New Wave of Post '08 Political Agencies Emerges
Former Obama and Brown campaign staffers, independent consultants, and others have launched consulting firms serving political, advocacy, and public affairs clients.
Former Obama and Brown campaign staffers, independent consultants, and others have launched consulting firms serving political, advocacy, and public affairs clients.
Swiftcurrent Strategies is on the offensive. The right-leaning digital agency is settling into its new Peabody, Massachusetts offices – housed in an old leather factory – and gearing up to train college interns to create digital content like video, Twitter campaigns, and online petitions to help get Republican candidates elected. The new firm joins a handful of other digital consultancies that have launched in recent months to serve political, advocacy, and public affairs clients.
They are comprised of digital campaign staffers from winning election campaigns such as Barack Obama’s and the more recent Scott Brown for Senate effort; they are former independent consultants or even partnering firms. They represent the next wave of post-’08 election consultancies.
“Our mindset is…how do we actually help advance, push the ball down the field further, other than just sitting on the sidelines waiting to be called out onto the field,” said Rob Willington, partner at Swiftcurrent Strategies, and former online campaign strategist for the Brown campaign.
The time is right. The 2008 elections convinced many reluctant candidate campaigns and advocacy groups that incorporating a digital media strategy into their overall approaches is vital. While the market remains relatively nascent, the upcoming midterm elections are expected to create a new base of clientele from smaller congressional campaigns. Also, larger statewide campaigns, advocacy groups, and trade organizations running public affairs efforts are recognizing the importance of treating the Internet as more than just a place for a Web site, e-mail fundraising, or a stagnant Facebook page.

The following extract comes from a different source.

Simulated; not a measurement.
{"formula": "Zr5CuAl2", "space_group": "Pbam", "property": "Bader charges", "method": {"name": "r²SCAN, with Bader's analysis of the density", "program": "our DFT code", "known_error": "In our tests on over 100 crystals, our DFT code's and VASP's mean charges of an element differed by 0.01 e in the median, and by about 0.3 e at most, in perchlorates, where our DFT code's match a calculation with all the electrons."}, "notes": ["Sites are numbered by element in the order of the structure's list, and are given only where an element's atoms differ by 0.05 e or more.", "A Bader charge is not an oxidation state: in a salt it's usually smaller, and in an alloy it also counts how the atoms share the space.", "Our own script averages the atoms' charges, and gives any maximum of the density on a bond between two like atoms of a non-metal or metalloid to those atoms.", "Electrons between the atoms, as in an electride, count as an atom's unless the density has a maximum there."], "values": {"mean_charges_e": {"Zr": 0.74, "Cu": -1.2, "Al": -1.24}, "charges_of_unlike_sites_e": {"Zr1": 0.86, "Zr2": 0.58, "Zr3": 0.83}, "mean_basin_volumes_Å3": {"Zr": 18.6, "Cu": 19.8, "Al": 23.2}}, "structure": {"cell": {"a": 5.906, "b": 11.73, "c": 4.59}, "sites": [["Zr", "2a", 0, 0, 0], ["Zr", "4g", 0.0972, 0.2687, 0], ["Zr", "4h", 0.1782, 0.6136, 0.5], ["Cu", "2c", 0, 0.5, 0], ["Al", "4h", 0.165, 0.8647, 0.5]], "relaxed_in": "r²SCAN", "starting_structure": "a calculated one from the Alexandria database"}, "ground_state": {"method": "r²SCAN", "program": "our DFT code", "energy_above_hull_meV_per_atom": 83, "magnetic_order": "none"}, "run_times": {"this_property": ["Our DFT code, r²SCAN single point with Bader charges (16 atoms, 288 k-points): 18 s on 16 vCPUs (AMD EPYC)."]}}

The barriers of entry to starting a business are lowering, suggested Mike Panetta, one of five partners at just-launched The Beekeeper Group, a nonpartisan outfit serving large trade associations and corporations running issue-based public affairs campaigns. “The amount of technology that’s available to a startup firm is amazing,” he said. Panetta said his agency can handle anything from e-mail and Web development to online advertising.
Digital media has become more important to election campaigns, particularly for fundraising and communications, said Andrew Bleeker, president of D.C.-based Bully Pulpit Interactive, an online ad and marketing agency dedicated to serving progressive and Democratic campaigns. “Overall the industry has gotten much more sophisticated, and it’s grown with the business. Campaigns now use the Internet far more. When the Web was just a brochure, all you needed was a Web development company,” he told ClickZ News. Bleeker was a key member of Obama for America’s online advertising team.
Founded in September 2009, Bully Pulpit Interactive has 10 fulltime staff, each with expertise in particular disciplines including search marketing, display advertising, media buying, and online ad trafficking. Post-Obama, Bleeker concluded that the Democratic digital consulting space lacked a firm focused on online marketing and advertising, so he created BPI.
However, although he believes there’s a viable market in digital political ad consulting, it’s not exactly profitable yet. “This is a horrible business. There’s not currently money in it,” he said.
The partners at Trilogy Interactive have been operating digital consulting firms for longer than Willington and Bleeker, but their recent decision to merge under the same name is indicative of a maturing sector. The joint venture, formed in February, brings together Articulated Man, Blackrock Associates, and Mayfield Strategy Group. The firms – which maintain their separate locations in California, Chicago, and D.C. – handle Web development and strategy for left-leaning advocacy groups and campaigns.
Newly-formed Craft aligns five partners with online and offline experience. Yet, rather than specialize in digital-only, the right-leaning consultancy aims to remove barriers between digital campaign efforts and traditional disciplines such as direct mail and television.
“As new media grows, campaigns are demanding a more varied skill set from their agencies,” suggested Peter Pasi, EVP of Emotive, a digital agency serving Republican campaigns that launched in 2004. Added Pasi, “The day of the single practitioner is kind of over.”